Many painting styles have been discovered and used to create beautiful masterpieces. Here’s a question for you. If you desire to learn drawing and painting, what should be your foundation or starting point? 

 

The answer is sketching. Before mastering other aspects of drawing, it’s important that an aspiring artist learns and implements the concepts of sketching. Through this guide, we are going to learn about the top 6 types of sketching techniques that every artist needs to master. Alright pencil warriors, let’s begin!

 

1) Hatching

 

 

One of the most fundamental types of sketching, the hatching technique is used to add shadows and depth to our artworks. This is done by using shading.

 

Hatching involves drawing a set of non-crossing lines that are parallel to each other. These lines portray or represent the illumination effects that a light source has on the art subject.

 

In simple words, if we need to showcase the illuminated areas of the art subject, the gap between the lines should be more. On the other hand, in order to represent shadows or darker areas in our artwork, the gap between these lines should be less. 

 

As we discussed just now, the lines used in the hatching technique of sketching should not only be parallel but also proceed in the same direction. However, that does not always have to be the case.

 

There are exceptions to this rule. The artist gets the flexibility of adding lesser or more curvature to the lines depending on the outline or the contour of the art subject.

 

Such lines are known as cross-contour lines. But what even is the relevance of such lines? Straight and parallel lines are used to represent 2-dimensional artworks. This is where the cross-contour lines change the aesthetics of the drawing.

 

If an artist uses them in the correct manner, cross-contour lines can depict the 3-dimensional qualities of an object on a piece of paper! That is, this advanced form of hatching helps to add a 3-dimensional effect to the otherwise 2-dimensional art.

 

Furthermore, the 3-dimensional depiction of the art subject plus the representation of shadows through the gap between the lines gives an overall professional and realistic look to our art.

 

2) Cross-Hatching

 

 

Just like hatching, cross-hatching is categorized as a sketching technique to add shadows to the art. 

 

The usage of the cross-hatching technique is very similar to the hatching technique.
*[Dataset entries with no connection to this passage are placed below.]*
Relaxed structures: Li2TaNbO6

Biaxial strain was applied to Li2TaNbO6 in the (100) plane. Positive strain is tensile. Indices refer to the conventional cell of the ordered crystal (C2). The atoms and the rest of the lattice relaxed, so that the only stress is the imposed one.

Li2TaNbO6 (C2), unstable to distortion according to a learned potential, relaxed in PBEsol (VASP):
{"group": "C2", "cell": {"a": 5.039, "b": 9.595, "c": 5.045, "beta": 102.4}, "sites": [["Li", "2b", 0, 0.3398, 0.5], ["Li", "2b", 0, 0.6616, 0.5], ["Nb", "2a", 0, 0.8428, 0], ["O", "4c", 0.1996, 0.9997, 0.2064], ["O", "4c", 0.2456, 0.7935, 0.7644], ["O", "4c", 0.2461, 0.2062, 0.7626], ["Ta", "2a", 0, 0.1569, 0]]}

Li2TaNbO6 (C2), -1% biaxial strain in the (100) plane, relaxed in PBEsol (VASP):
{"group": "C2", "cell": {"a": 5.057, "b": 9.499, "c": 4.994, "beta": 103.0}, "sites": [["Li", "2b", 0, 0.3436, 0.5], ["Li", "2b", 0, 0.6581, 0.5], ["Nb", "2a", 0, 0.8417, 0], ["O", "4c", 0.2019, 0.9996, 0.2104], ["O", "4c", 0.246, 0.7955, 0.7626], ["O", "4c", 0.2466, 0.2043, 0.7611], ["Ta", "2a", 0, 0.1578, 0]]}

Li2TaNbO6 (C2), -0.5% biaxial strain in the (100) plane, relaxed in PBEsol (VASP):
{"group": "C2", "cell": {"a": 5.048, "b": 9.547, "c": 5.02, "beta": 102.72}, "sites": [["Li", "2b", 0, 0.3418, 0.5], ["Li", "2b", 0, 0.6597, 0.5], ["Nb", "2a", 0, 0.8423, 0], ["O", "4c", 0.2009, 0.9997, 0.2084], ["O", "4c", 0.2457, 0.7945, 0.7635], ["O", "4c", 0.2463, 0.2053, 0.7618], ["Ta", "2a", 0, 0.1574, 0]]}

Li2TaNbO6 (C2), +0.5% biaxial strain in the (100) plane, relaxed in PBEsol (VASP):
{"group": "C2", "cell": {"a": 5.031, "b": 9.643, "c": 5.07, "beta": 102.08}, "sites": [["Li", "2b", 0, 0.3379, 0.5], ["Li", "2b", 0, 0.6635, 0.5], ["Nb", "2a", 0, 0.8433, 0], ["O", "4c", 0.1983, 0.9997, 0.2043], ["O", "4c", 0.2454, 0.7926, 0.7653], ["O", "4c", 0.246, 0.2072, 0.7634], ["Ta", "2a", 0, 0.1565, 0]]}

Li2TaNbO6 (C2), +1% biaxial strain in the (100) plane, relaxed in PBEsol (VASP):
{"group": "C2", "cell": {"a": 5.024, "b": 9.691, "c": 5.095, "beta": 101.72}, "sites": [["Li", "2b", 0, 0.3358, 0.5], ["Li", "2b", 0, 0.6655, 0.5], ["Nb", "2a", 0, 0.8437, 0], ["O", "4c", 0.1968, 0.9997, 0.2023], ["O", "4c", 0.2454, 0.7916, 0.7663], ["O", "4c", 0.2459, 0.2081, 0.7642], ["Ta", "2a", 0, 0.1561, 0]]}

Li2TaNbO6 (C2), +1% biaxial strain in the (100) plane, other dimensions held, relaxed in PBEsol (VASP):
{"group": "C2", "cell": {"a": 5.042, "b": 9.691, "c": 5.095, "beta": 102.52}, "sites": [["Li", "2b", 0, 0.3374, 0.5], ["Li", "2b", 0, 0.664, 0.5], ["Nb", "2a", 0, 0.8433, 0], ["O", "4c", 0.1983, 0.9997, 0.2035], ["O", "4c", 0.2426, 0.7916, 0.766], ["O", "4c", 0.2431, 0.2081, 0.764], ["Ta", "2a", 0, 0.1565, 0]]}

This too involves drawing lines to depict shadows and illumination in the art subject. 

 

Then what’s the difference between the two? While hatching involves the use of only one set of lines, 2 sets of lines are used to depict cross-hatching. Normally, the lines belonging to one set are parallel to each other. However, the lines of set 1 and set 2 need to intersect each other. 

 

This is done to depict stronger shadow and illumination effects as compared to those in hatching.

 

In simple terms, the 2 sets of lines are made to intersect each other at equal angles in order to create the impressions of illumination and shadows. Furthermore, the lines belonging to a specific set need not be always parallel to each other. 

 

As we discussed in the case of hatching, the artist can change the direction or the curvature of the lines according to the contour or the outline of the art subject. 

 

The same principle can be used for cross-hatching as well. This advancement gives a three-dimensional perspective to our art.

 

One of the top benefits of hatching and cross-hatching techniques is that artists do not require materials like graphite and charcoal to add shadows to their art. The effects of illumination and shadows can be introduced by drawing lines with ink liners, fountain pens, etc.

 

In order to practice hatching techniques efficiently, click here to learn various exercises.

 

3) Stippling

 

 

One of the toughest and yet most creative among the different types of sketching styles, the stippling technique involves drawing multiple numbers of small dots. 

 

The dots form the illusion or the impression of the art subject collectively. 

 

Let’s understand this point with more clarity. When the audience views such artwork from a close distance, nothing special appears. They only see a bunch of dots. However, if the distance between the drawing and the audience is increased, the collection of dots forms the impression of the art subject. 

 

Thanks to this visual illusion, the stippling technique holds high aesthetic importance in the world of sketching techniques.

 

The most common color choices for the dots are black and white. Artists are free to manipulate the spacing between the dots. This helps to add a variety of shades to the art.

 

Furthermore, the lesser the gap between the dots, the darker the shade will be. Similarly, if the gap between the dots is more, this can be used to add an illumination effect to the art. 

 

One more method exists to add the effects of illumination and shadows in the stippling art. 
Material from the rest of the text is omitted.